Washington Post columnist addresses whether George Bush cares about black people

Black apologist article that addresses kanye's lack of political awareness

National Review article that addresses the need for the democratic leadership to distance themselves from Kanye

Well if Mr. West intended to be controversial and use his fame to start a dialogue, he has been successful, but I just find it strange that in the midst of having real questions that need to be answered about the direction of this country economically, globally and socially, that Mr. West's name is on so many people's lips. Who knows how we are going to pay the aftermath and a war in Iraq, especially without a tax hike? Who cares that the administration that has made virtually no headway on domestic issues like health care in the last five years is being entrusted to fix a problem far more difficult and complex. Let's dissect the statements of “the college dropout" instead. The media can easily find 100 other people who are saying truly insightful things and raising serious questions, but instead we are collectively wrapped around the axle over what a rapper said. Not that rappers cannot be astute and savvy...but this is a fairly easy fraternity to join considering that Snoop Dogg, Paul Wall, and Lil' Kim all maintain esteemed positions in the rap world.

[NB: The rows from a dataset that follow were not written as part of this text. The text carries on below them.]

Relaxed structures: MgTi3C

In MgTi3C, one Mg atom in 8 was replaced by In or Sn. All runs used one cell of 40 atoms, in which the atoms and the lattice relaxed.

MgTi3C (Pm-3m), relaxed in HSE12:
{"group": "Pm-3m", "cell": {"a": 4.214}, "sites": [["C", "1b", 0.5, 0.5, 0.5], ["Mg", "1a", 0, 0, 0], ["Ti", "3c", 0, 0.5, 0.5]]}

In substituting for Mg in MgTi3C (Pm-3m), 1 in 8, relaxed in r2SCAN:
{"group": "Pm-3m", "cell": {"a": 8.488}, "sites": [["C", "8g", 0.2504, 0.2504, 0.2504], ["In", "1a", 0, 0, 0], ["Mg", "1b", 0.5, 0.5, 0.5], ["Mg", "3c", 0, 0.5, 0.5], ["Mg", "3d", 0, 0, 0.5], ["Ti", "12i", 0, 0.2497, 0.2497], ["Ti", "12j", 0.2496, 0.2496, 0.5]]}

In substituting for Mg in MgTi3C (Pm-3m), 1 in 8, relaxed in PBEsol:
{"group": "Pm-3m", "cell": {"a": 8.429}, "sites": [["C", "8g", 0.2504, 0.2504, 0.2504], ["In", "1a", 0, 0, 0], ["Mg", "1b", 0.5, 0.5, 0.5], ["Mg", "3c", 0, 0.5, 0.5], ["Mg", "3d", 0, 0, 0.5], ["Ti", "12i", 0, 0.2494, 0.2494], ["Ti", "12j", 0.2496, 0.2496, 0.5]]}

In substituting for Mg in MgTi3C (Pm-3m), 1 in 8, relaxed in HSE12:
{"group": "Pm-3m", "cell": {"a": 8.424}, "sites": [["C", "8g", 0.2505, 0.2505, 0.2505], ["In", "1a", 0, 0, 0], ["Mg", "1b", 0.5, 0.5, 0.5], ["Mg", "3c", 0, 0.5, 0.5], ["Mg", "3d", 0, 0, 0.5], ["Ti", "12i", 0, 0.25, 0.25], ["Ti", "12j", 0.2496, 0.2496, 0.5]]}

In substituting for Mg in MgTi3C (Pm-3m), 1 in 8, relaxed in HSE06:
{"group": "Pm-3m", "cell": {"a": 8.441}, "sites": [["C", "8g", 0.2505, 0.2505, 0.2505], ["In", "1a", 0, 0, 0], ["Mg", "1b", 0.5, 0.5, 0.5], ["Mg", "3c", 0, 0.5, 0.5], ["Mg", "3d", 0, 0, 0.5], ["Ti", "12i", 0, 0.25, 0.25], ["Ti", "12j", 0.2496, 0.2496, 0.5]]}

Sn substituting for Mg in MgTi3C (Pm-3m), 1 in 8, relaxed in r2SCAN:
{"group": "Pm-3m", "cell": {"a": 8.485}, "sites": [["C", "8g", 0.2506, 0.2506, 0.2506], ["Mg", "1b", 0.5, 0.5, 0.5], ["Mg", "3c", 0, 0.5, 0.5], ["Mg", "3d", 0, 0, 0.5], ["Sn", "1a", 0, 0, 0], ["Ti", "12i", 0, 0.2495, 0.2495], ["Ti", "12j", 0.2494, 0.2494, 0.5]]}

Sn substituting for Mg in MgTi3C (Pm-3m), 1 in 8, relaxed in PBEsol:
{"group": "Pm-3m", "cell": {"a": 8.425}, "sites": [["C", "8g", 0.2506, 0.2506, 0.2506], ["Mg", "1b", 0.5, 0.5, 0.5], ["Mg", "3c", 0, 0.5, 0.5], ["Mg", "3d", 0, 0, 0.5], ["Sn", "1a", 0, 0, 0], ["Ti", "12i", 0, 0.2491, 0.2491], ["Ti", "12j", 0.2494, 0.2494, 0.5]]}

Sn substituting for Mg in MgTi3C (Pm-3m), 1 in 8, relaxed in HSE12:
{"group": "Pm-3m", "cell": {"a": 8.42}, "sites": [["C", "8g", 0.2508, 0.2508, 0.2508], ["Mg", "1b", 0.5, 0.5, 0.5], ["Mg", "3c", 0, 0.5, 0.5], ["Mg", "3d", 0, 0, 0.5], ["Sn", "1a", 0, 0, 0], ["Ti", "12i", 0, 0.2496, 0.2496], ["Ti", "12j", 0.2493, 0.2493, 0.5]]}

Sn substituting for Mg in MgTi3C (Pm-3m), 1 in 8, relaxed in HSE06:
{"group": "Pm-3m", "cell": {"a": 8.437}, "sites": [["C", "8g", 0.2508, 0.2508, 0.2508], ["Mg", "1b", 0.5, 0.5, 0.5], ["Mg", "3c", 0, 0.5, 0.5], ["Mg", "3d", 0, 0, 0.5], ["Sn", "1a", 0, 0, 0], ["Ti", "12i", 0, 0.2496, 0.2496], ["Ti", "12j", 0.2494, 0.2494, 0.5]]}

So why Kanye? Maybe he actually struck a nerve, but I just don't understand why so many people who have nothing to do with hip hop or pop culture are focusing on Mr. West. Here is a man whose music career is based on a) being a producer with a strong ear for what will sound good on radio (yet he possesses very little musicianship) and b) being a rapper whose image is built on exposing a typical middle class identity crises: accepting the money/power oriented values system of a global market economy or trying to transcend that through some form of self awareness and introspection and observation of the human condition. Oddly Kanye ends up generally being cynical about his ability to transcend the values of the culture he lives in and always returns to the safety and comfort of identifying with money, fame, and popularity rather than a more self-determined since of self worth. Kanye always seems to be winking to the listener that although he is caught up in the rat race, at least he can claim to be a winner even if he still is a rat. (Don't get me wrong, Kanye's honesty is refreshing because at least we can identify with him instead of the alpha male ruthless warrior image of a 50 Cent.)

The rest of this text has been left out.